The top five regrets she bore witness to were:

  1. I wish I’d had the courage to live a life true to myself, not the life others expected of me.
  2. I wish I hadn’t worked so much.
  3. I wish I’d had the courage to express my feelings.
  4. I wish I had stayed in touch with my friends.
  5. I wish that I had let myself be happier.

The things that don’t matter

Simplifying my life and dabbling in minimalism has made me realize that the majority of the things I thought mattered, for the last almost four decades, don’t actually matter at all.

Things like:

  • Doing what other people think I should do
  • How much I weigh
  • How far or fast I can run
  • Whether my house is immaculate and ready for visitors at a moments notice
  • If I’m wearing the current fashion
  • If I have the current ‘on trend’ homeware
  • The fact that I downgraded from a PhD to a Masters degree.

These things do not matter. They are not forming part of my legacy. And the sooner I wake up to this the better. These things are holding me back from what does matter. The truth is, they are holding me back from leaving a legacy.

Maybe for you, it’s been things like:

  • The letters at the start or end of your name
  • The price of the car you just bought
  • Your career
  • Your SAT score’s
  • Your bank balance
  • The size of your house
  • How many extracurricular activities your kids are enrolled in

What really matters

What will matter, to the people I love, and those I connect with, are the unspoken, intangible things.
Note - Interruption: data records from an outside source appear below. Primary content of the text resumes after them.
Estimates, from a fitted model

# ML-estimated bandgap [eV]; ML-estimated static relative permittivity; ML-estimated melting point T_m [K]; ML-estimated Debye temperature [kelvins]
Bi2Se0.3S2.7: 0.99 85 1000 189
S₀.₃O₀.₇: 4.14 4.51 220 201
Ba₃K₂B₁₆O₂₈: 4.47 6.4 1100 413
Al₀.₉₈Sb₁.₀₂O₀.₀₃: 1.42 12.5 1200 285
Ru₂RbCu₃O₆: 0.60 12.6 1300 288
Al3Ge7K3Se20: 2.40 10.3 930 196
AgAlCd₂Se₄: 1.86 9.1 1300 193
MgAg₂Sn₀.₈Ge₀.₂Se₄: 1.57 9.4 1100 182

Machine-learning estimates for possibly hypothetical materials:

Calculations on NbCr2 on β-Ga2O3(100) with ML-DFT (r2SCAN) yield a specific interfacial energy of -0.61 J/m².
Calculations on an AgIn5Se8(001)/Si(110) junction with ML-r²SCAN+rVV10 (remark: this method failed a lab check) yield an ideal work of separation of 1.00 J/m².
With ML-r²SCAN+U, we obtain for CaNa4O8Pu3 in R3m, #160 an enthalpy of formation of -2.80 eV atom⁻¹.
With ML-r²SCAN with hybrid band edges, we obtain for an amorphous Si0.9Sc0.1O1.95 gate dielectric on 4H-SiC (remark: a learned potential made the glass; this method failed a lab check) a conduction band offset (Si0.9Sc0.1O1.95 relative to 4H-SiC) of 2.94 eV.
With ML-r²SCAN+rVV10, we obtain for MoH2S2O2 in Amm2 a K0 of 30.9 GPa.
Calculations on a Si(110)/GdAlO3(001) junction, lattice match 2 with ML-r²SCAN+rVV10 (remark: this method failed a lab check) yield an ideal work of separation of 2.11 J/m².
Calculations on a-Si–Mg–P–O (27.7 at.% Si, 6 at.% Mg, 1.4 at.% P and 64.9 at.% O) with ML-r²SCAN+rVV10 (remark: a learned potential made the glass) yield a Young modulus of 70 GPa.
With ML-r²SCAN with HSE06 band edges, we obtain for Si on the Sb site in FeNbSb in F-43m, #216 (remark: further charges may be stable) a donor level (+/0) above Ev of 0.21 eV.
Calculations on Ni on Ba's site in BaAu2Te2S6 in P-1 with ML-r²SCAN+rVV10 with HSE06 band edges (remark: further charges may be stable) yield an acceptor level (0/-) above Ev of 1.27 eV.
With ML-DFT (r2SCAN), we obtain for a neutral Mg monovacancy in AgInMg in P-62m, #189 (in the magnesium-rich limit) a defect formation enthalpy ΔHf of 0.80 eV.
With ML-DFT (r2SCAN), we obtain for NNb3Ni3 in Fd-3m, #227 an enthalpy of formation of -0.57 eV atom⁻¹.
With ML-DFT (r2SCAN), we obtain for Co2CrSc2 in Immm, #71 an estimated VBM–CBM gap of 0.00 eV.
With ML-r²SCAN with HSE06 band edges, we obtain for Li on the Zn site in HgS2Zn in Pna2_1, #33 (remark: further charges may be stable) an acceptor level (0/-) above Ev of 0.07 eV.
With ML-DFT (r2SCAN), we obtain for a Co8Nb3Zn(10-11) slab in R3m, #160 an adsorption energy of OH calculated with the r²SCAN functional of -1.61 eV.
Calculations on As2O5Pd in C2/c, #15 (T/K = 300) with ML-r²SCAN+rVV10 yield a kL (no isotope scattering) of 4.1 W/(m·K).
Calculations on a NaP3Sn2(11-1) slab in Cc, #9 with ML-DFT (r2SCAN) yield a γ_surf of 0.52 J/m².
Calculations on F on the O site in GeO2 in P4_2/mnm, #136 with ML-DD-RSH-CAM (remark: further charges may be stable) yield a donor level (+/0) above Ev of 5.14 eV.
Calculations on a Si monovacancy in As4GeSiZn2 in I-4, #82 (in the growth regime where the defect forms most readily) with ML-r²SCAN+rVV10 with HSE06 band edges (remark: further charges may be stable) yield a defect formation energy at mid-gap of 1.60 eV.
Calculations on a-Mg–Ga–O–N (43.2 at.% Mg, 8.8 at.% Ga, 31.2 at.% O and 16.8 at.% N) with an ML model of a learned potential yield a density (d) of 3.19 g/cm^3.
Calculations on Ni6AuZn in Fm-3m with ML-DFT (r2SCAN) yield a K0 of 194 GPa.
With ML-DFT (r2SCAN), we obtain for Sc4Si3Se in Cmcm a Drude plasma frequency of 2.88 eV.
Calculations on CaLi2ZrF8 in I-4 with ML-hybrid DFT (HSE06) yield an estimated VBM–CBM gap of 8.68 eV.
With ML-r²SCAN with HSE06's shift, we obtain for a-Ta–Hf–Si–Ge–O (17.4 at.% Ta, 5.8 at.% Hf, 4 at.% Si, 3.3 at.% Ge and 69.6 at.% O) (remark: a learned potential made the glass; this method failed a lab check) an estimated Tauc optical gap of 4.91 eV.
With ML-DFT (r2SCAN), we obtain for amorphous SiO2/HfO2 with an oxide layer of 75% Sr and 25% W (remark: a learned potential made the glass; this method failed a lab check; the HfO2 is largely crystalline) a Vt shift of -0.915 V.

It will matter that I wiped my kid’s noses and kissed their boo-boos every time they fell. Or that I smiled at the checkout girl and asked her how her day was going. It will matter that I took the time to pass a family recipe on to someone else. And it will matter that I made someone feel welcome.

My time, and your time, and how we spend it will matter. Not the things we leave behind.

shape your life

Being present for all of our remaining days

Perhaps one of the biggest lessons we can learn from our mortality and fragility is to be present in every moment.

I don’t want to die full of anxiety about the future, or regrets about the past. I want to have lived fully in each moment, ensuring that my brain is ready and able to capture and download memories for it’s filing drawer.

Most of the time I live in a future state. I’m a task-oriented person, so I’m always thinking of what’s next on the list. I’m also constantly trying to predict the future and mitigate possible outcomes.

Like yesterday, a rainy day, home alone with the kids. I spent a good couple of hours trying to anticipate who would start the next fight and how I could stop it. I was trying to clean the house, and prepare for dinner and the next working week. When I finally gave up – because we all know trying to clean your house with the kids home is fruitless – I decided to really give up.

Laying in my kid’s teepee with my 4-year-old, reading books, I knew in an instant that these moments spent with her will be what she remembers when I’m gone. Not that the floor was vacuumed. And not that dinner was ready when she was hungry. Or that the next fight between siblings was anticipated correctly and avoided.

It will matter that I took time to be present with her. In the moment. This is what matters. People. Connection. Moments.

Is there something you can do today to choose these things over work, belongings, and money?

And is there something you can do to live more fully in the present today?